**Task item**
Use the LC-3b problem set below to answer these questions.
1. In which location does the program store the result?
2. How many cycles does a memory access take under the assumptions?
3. Which register is named in the sentence that starts "Suppose we want to get rid of"?

**Selected extract**
* * * *

Instructions: You are encouraged to work on the problem set in groups and turn in one problem set for the entire group. Remember to put all your names on the solution sheet. Also remember to put the name of the TA in whose discussion section you would like the problem set returned to you.

1. The following program computes the square (k*k) of a positive integer k, stored in location 0x4000 and stores the result in location 0x4002. The result is to be treated as a 16-bit unsigned number.

   Assumptions:

   • A memory access takes 5 cycles
   • The system call initiated by the HALT instruction takes 20 cycles to execute. This does not include the number of cycles it takes to execute the HALT instruction itself.

           .ORIG X3000
           AND R0, R0, #0
           LEA R3, NUM
           LDW R3, R3, #0
           LDW R1, R3, #0        
           ADD R2, R1, #0
   LOOP    ADD R0, R0, R1
           ADD R2, R2, #-1
           BRP LOOP          
           STW R0, R3, #1
           HALT
   NUM     .FILL x4000
           .END

   1. How many cycles does each instruction take to execute on the LC-3b microarchitecture described in Appendix C?
   2. How many cycles does the entire program take to execute? (answer in terms of k)
   3. What is the maximum value of k for which this program still works correctly?
   4. How will you modify this program to support negative values of k? Explain in less than 30 words.
   5. What is the new range of k?
2. 1. In which state(s) in the LC-3b state diagram should the LD.BEN signal be asserted? Is there a way for the LC-3b to work correctly without the LD.BEN signal? Explain.
   2. Suppose we want to get rid of the BEN register altogether. Can this be done? If so, explain how. If not, why not? Is it a good idea? Explain.

* * * *

**Dataset extract**
Approximate values from a learned model (not first-principles results):

OsP₂ (010) surface [Pnnm] by ML-r2SCAN meta-GGA → predicted surface gap 0.29 eV
SrFeF₄ (100) surface [Cmc2₁] by ML-r2SCAN+U → predicted surface gap 2.91 eV
Sb(SO₄)F₃ (102) surface [P4/mmm] by ML-r2SCAN+rVV10 → predicted surface gap 3.51 eV
ScMoP₃ (11-20) surface [R3c] by ML-r2SCAN meta-GGA → predicted surface gap 0.31 eV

# Machine-learning estimates for real and hypothetical materials (not calculations)

We ran ML-r2SCAN with HSE06 band edges on a P-for-Si substitution in ordered BeSn0.5Si0.5As2 in I-4 (defect formation energy minimized over growth conditions) (remark: further charges may be stable) and found that its formation energy with the Fermi level at midgap is 1.06 eV. We ran ML-r2SCAN+rVV10 with HSE06 band edges on Ga on O's site in BaBi2O4 in C2/m (in the growth that favours it most) (remark: further charges may be stable) and found that its formation energy with the Fermi level at midgap is 3.12 eV. We ran ML-r2SCAN with HSE06 band edges on a Mg antisite on the B site in Mg2TiO2(BO3) in Pbam (defect formation energy minimized over growth conditions) (remark: further charges may be stable) and found that its formation energy with the Fermi level at midgap is 1.53 eV. When a Ba-for-La substitution in La2NHCl2 in Ibam is calculated with an ML model of the study of a defect (r2SCAN, against HSE06's band edges) (remark: further charges may be stable), the defect formation energy at mid-gap under the most favorable growth conditions is 1.69 eV. We ran an ML model of the study of a defect (r2SCAN, against HSE06's band edges, with one trapped carrier's self-interaction removed) on a Si-for-Ga substitution in ordered Ga0.125Al0.875N in Cm (remark: further charges may be stable) and found that its defect formation energy at mid-gap under the most favorable growth conditions is -0.29 eV. We ran ML-r2SCAN with HSE06 band edges on a Nd-for-Zn substitution in Cu2ZnSiS4 in I-42m (defect formation energy minimized over growth conditions) (remark: further charges may be stable) and found that its formation energy with the Fermi level at midgap is 2.11 eV. We ran an ML model of the study of a defect (r2SCAN, against HSE06's band edges) on a Ru-for-Sc substitution in Sc2TiO5 in Cmc21 (remark: further charges may be stable) and found that its defect formation energy at mid-gap under the most favorable growth conditions is 0.68 eV. We ran ML-r2SCAN+rVV10 with HSE06 band edges on a Zn-for-Ge substitution in K2GeSe3 in P-1 (defect formation energy minimized over growth conditions) (remark: further charges may be stable) and found that its formation energy with the Fermi level at midgap is 1.01 eV. We ran ML-r2SCAN with HSE06 band edges on a C-for-S substitution in changchengite (BiIrS) (defect formation energy minimized over growth conditions) (remark: further charges may be stable) and found that its formation energy with the Fermi level at midgap is 3.94 eV. When an interstitial H atom in Ti3SnO8 in P2 is calculated with an ML model of the study of a defect (r2SCAN, against HSE06's band edges, with one trapped carrier's self-interaction removed) (remark: further charges may be stable), the defect formation energy at mid-gap under the most favorable growth conditions is -0.56 eV. When an I-for-Te substitution in GaTe in P63/mmc (defect formation energy minimized over growth conditions) is calculated with ML-r2SCAN+rVV10 with HSE06 band edges (remark: further charges may be stable), the formation energy with the Fermi level at midgap is 1.19 eV. We ran ML-r2SCAN+rVV10 with HSE06 band edges on the S vacancy in ordered Sn0.5Ge0.5S in Pnma (defect formation energy minimized over growth conditions) (remark: further charges may be stable) and found that its formation energy with the Fermi level at midgap is 1.60 eV. When interstitial Cu in MgMo2O7 in P21/c is calculated with an ML model of the study of a defect (r2SCAN, against HSE06's band edges) (remark: further charges may be stable), the defect formation energy at mid-gap under the most favorable growth conditions is 0.56 eV. When a Sn-for-Cu substitution in Cu2CdSTeSe3 in Cm (defect formation energy minimized over growth conditions) is calculated with ML-r2SCAN+rVV10 with HSE06 band edges (remark: further charges may be stable), the formation energy with the Fermi level at midgap is 1.59 eV. We ran ML-r2SCAN with HSE06 band edges on a Mg antisite on the Sn site in Ca2Mg6SnP6 in P21/c (defect formation energy minimized over growth conditions) (remark: further charges may be stable) and found that its formation energy with the Fermi level at midgap is 0.24 eV. When the Ag vacancy in Ag2HgGeS4 in I-42m (defect formation energy minimized over growth conditions) is calculated with ML-r2SCAN with HSE06 band edges (remark: further charges may be stable), the formation energy with the Fermi level at midgap is 0.36 eV. We ran an ML model of the study of a defect (r2SCAN, against HSE06's band edges) on In on Hf's site in Sr2HfO4 in I4/mmm (remark: further charges may be stable) and found that its defect formation energy at mid-gap under the most favorable growth conditions is -0.42 eV. We ran an ML model of the study of a defect (r2SCAN+rVV10, against HSE06's band edges) on a Zn-for-Ge substitution in GeS2 in P21/c (remark: further charges may be stable) and found that its defect formation energy at mid-gap under the most favorable growth conditions is 1.59 eV. We ran an ML model of the study of a defect (r2SCAN, against HSE06's band edges) on an As-for-P substitution in Cu2P7 in C2/m (remark: further charges may be stable) and found that its defect formation energy at mid-gap under the most favorable growth conditions is 0.05 eV. When a Eu-for-Li substitution in LiSrAlN2 in P21/c is calculated with an ML model of the study of a defect (r2SCAN, against HSE06's band edges, with one trapped carrier's self-interaction removed) (remark: further charges may be stable), the defect formation energy at mid-gap under the most favorable growth conditions is 1.78 eV. When a Si-for-As substitution in Mg2AlAsN4 in P21/c is calculated with an ML model of the study of a defect (r2SCAN, against HSE06's band edges, with one trapped carrier's self-interaction removed) (remark: further charges may be stable), the defect formation energy at mid-gap under the most favorable growth conditions is 0.77 eV. We ran ML-r2SCAN with HSE06 band edges on an O interstitial in Sr4Nb2O9 in P63/m (defect formation energy minimized over growth conditions) (remark: further charges may be stable) and found that its formation energy with the Fermi level at midgap is 0.74 eV. When an As-for-Te substitution in InGa2Te3 in C2/m (defect formation energy minimized over growth conditions) is calculated with ML-r2SCAN+rVV10 with HSE06 band edges (remark: further charges may be stable), the formation energy with the Fermi level at midgap is 0.40 eV. We ran ML-r2SCAN+rVV10 with HSE06 band edges on a Ba interstitial in Ba3P2S8 in P21/c (defect formation energy minimized over growth conditions) (remark: further charges may be stable) and found that its formation energy with the Fermi level at midgap is 3.64 eV. When the Sb vacancy in ordered Ba0.125Ca0.875NaSb0.875As0.125 in P-1 (defect formation energy minimized over growth conditions) is calculated with ML-r2SCAN with HSE06 band edges (remark: further charges may be stable), the formation energy with the Fermi level at midgap is 1.18 eV. We ran ML-r2SCAN with HSE06 band edges on an Al-for-Be substitution in BeGeO3 in R-3 (defect formation energy minimized over growth conditions) (remark: further charges may be stable) and found that its formation energy with the Fermi level at midgap is 0.08 eV. When interstitial Ag in HoSeBr in Pmmn is calculated with an ML model of the study of a defect (r2SCAN+rVV10, against HSE06's band edges) (remark: further charges may be stable), the defect formation energy at mid-gap under the most favorable growth conditions is 0.41 eV. When a C-for-O substitution in MgV2O6 in C2/m (defect formation energy minimized over growth conditions) is calculated with ML-r2SCAN with HSE06 band edges (remark: further charges may be stable), the formation energy with the Fermi level at midgap is 4.64 eV. When the Se vacancy in ordered YBeAl0.5Ga0.5Se4 in P63/m (defect formation energy minimized over growth conditions) is calculated with ML-r2SCAN+rVV10 with HSE06 band edges (remark: further charges may be stable), the formation energy with the Fermi level at midgap is 1.78 eV. When a Cd interstitial in ordered CdSn0.5Si0.5P2 in I-4 (defect formation energy minimized over growth conditions) is calculated with ML-r2SCAN+rVV10 with HSE06 band edges (remark: further charges may be stable), the formation energy with the Fermi level at midgap is 2.64 eV. When a N-for-Se substitution in Y2Se3 in Fddd (defect formation energy minimized over growth conditions) is calculated with ML-r2SCAN+rVV10 with HSE06 band edges (remark: further charges may be stable), the formation energy with the Fermi level at midgap is 1.58 eV. When a Mn-for-Zn substitution in ordered ZnTe0.25S0.75 in R3m (defect formation energy minimized over growth conditions) is calculated with ML-r2SCAN+rVV10 with HSE06 band edges (remark: further charges may be stable), the formation energy with the Fermi level at midgap is -0.16 eV.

* * * *

**Reply**
1. 0x4002
2. 5 cycles
3. The BEN register